5.4 Understanding your pension options
In this section you’ll learn more about the pension options introduced in the previous section.
First, watch this video where Emma Byron of Legal & General introduces these options.
Now watch these three short videos which explain the options for using a pension pot. Then check your understanding by working through the activity below.
Activity 3 Exploring your pension options
Having looked at the options for using a pension pot, what do you think are the pros and cons of choosing:
- A guaranteed income for life (an ‘annuity’)?
- A guaranteed income for a set period?
- A mixture of these options?
A guaranteed income for life (an annuity)
Choosing a lifetime annuity provides certainty about your pension income as it pays out a regular fixed income until you die. This will mean you can check, with confidence, how far it will go to meet your spending in retirement.

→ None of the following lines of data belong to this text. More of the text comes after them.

Computed values

## HfZrO4 [Cmmm]
DFT-LDA results
energy of formation: -3.81 eV per atom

First-principles data

formula  symmetry  system  theory  result
ordered Ge₀.₂₅Si₀.₇₅  P4̄m2, #115  germanium-site tungsten (W_Ge), chemically ordered alloy  hybrid DFT (HSE06)  minimum W–Si interatomic distance in charge state -1 2.40 Å; off-center displacement of W (charge state -1) 0.04 Å
zinc-blende Ge₀.₅Si₀.₅  -  tungsten interstitial (Wᵢ)  hybrid DFT (HSE06)  minimum W–Si interatomic distance in charge state +1 2.40 Å
diamond cubic Si  -  tungsten on a lattice site (W_Si)  DD-RSH-CAM  minimum W–Si interatomic distance in charge state 0 2.42 Å; off-center displacement of W (charge state 0) 0.12 Å; minimum W–Si interatomic distance in charge state -1 2.39 Å; off-center displacement of W (charge state -1) 0.06 Å
4H-SiC  -  carbon-site tungsten (W_C), Wyckoff 2b site, 4-fold coordinated by Si, mean neighbour distance 1.88 Å  DD-RSH-CAM  minimum W–Si interatomic distance in charge state 0 2.21 Å; off-center displacement of W (charge state 0) 1.08 Å; minimum W–Si interatomic distance in charge state -1 2.25 Å; off-center displacement of W (charge state -1) 1.09 Å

There are additional features available on annuity products such as inflation-proofing the payments, protecting some or all of the money used to buy your annuity, or ensuring your spouse or dependant continues to receive some or all of the income should you die before they do. Having health issues could increase the return you can get, so disclosing your health and lifestyle details may mean you qualify for an enhanced annuity. And do shop around for the best annuity deal as what you can get varies between annuity providers.
As people are living longer and long-term interest rates have fallen, annuity rates have reduced in recent years, but they are guaranteed. Also, buying an annuity is a very important decision which can’t be reversed.
A guaranteed income for a set period
Taking your pension pot through a fixed term plan is a good way to provide certainty about your retirement income for a set period of time. This could be a tax-efficient way to use your pot – particularly if your total income each year is no more than your personal (tax-free) allowance. Some of these products pay a fixed amount through the term and others offer a lump sum at the end of the term as well as regular payments. This lump sum payment can then be used to purchase another retirement income product or taken as cash depending on your circumstances and the amount payable.
The downside is that these plans have a set term – and at the end your pot may be used up and you will get no more pension income from the plan. This could mean that you have less income than you need in later retirement.
Choosing drawdown provides more flexibility with how much cash you can take, and when, from your pension pot. This will help you manage those periods when your spending increases (for example, bills for home maintenance). This might also be useful if you’d like to access the tax-free cash amount from a pension pot. With drawdown your money is invested in your name and therefore you are responsible for managing the investment and the amount you withdraw. You would be susceptible to financial market lows as well as benefiting from the highs. If you spend money too quickly you could be short of money later on in retirement.
A mixture of these options
You may want to use different options if you have more than one pension pot. You may choose to take a larger lump sum at the start of your retirement to pay off debts, or to spend on major projects and plans (e.g. a world cruise or on renovations to your home). You could then use other pensions to provide that regular income you need to cover routine annual spending – perhaps using your state pension to cover your major essentials and your private pension to cover other spending.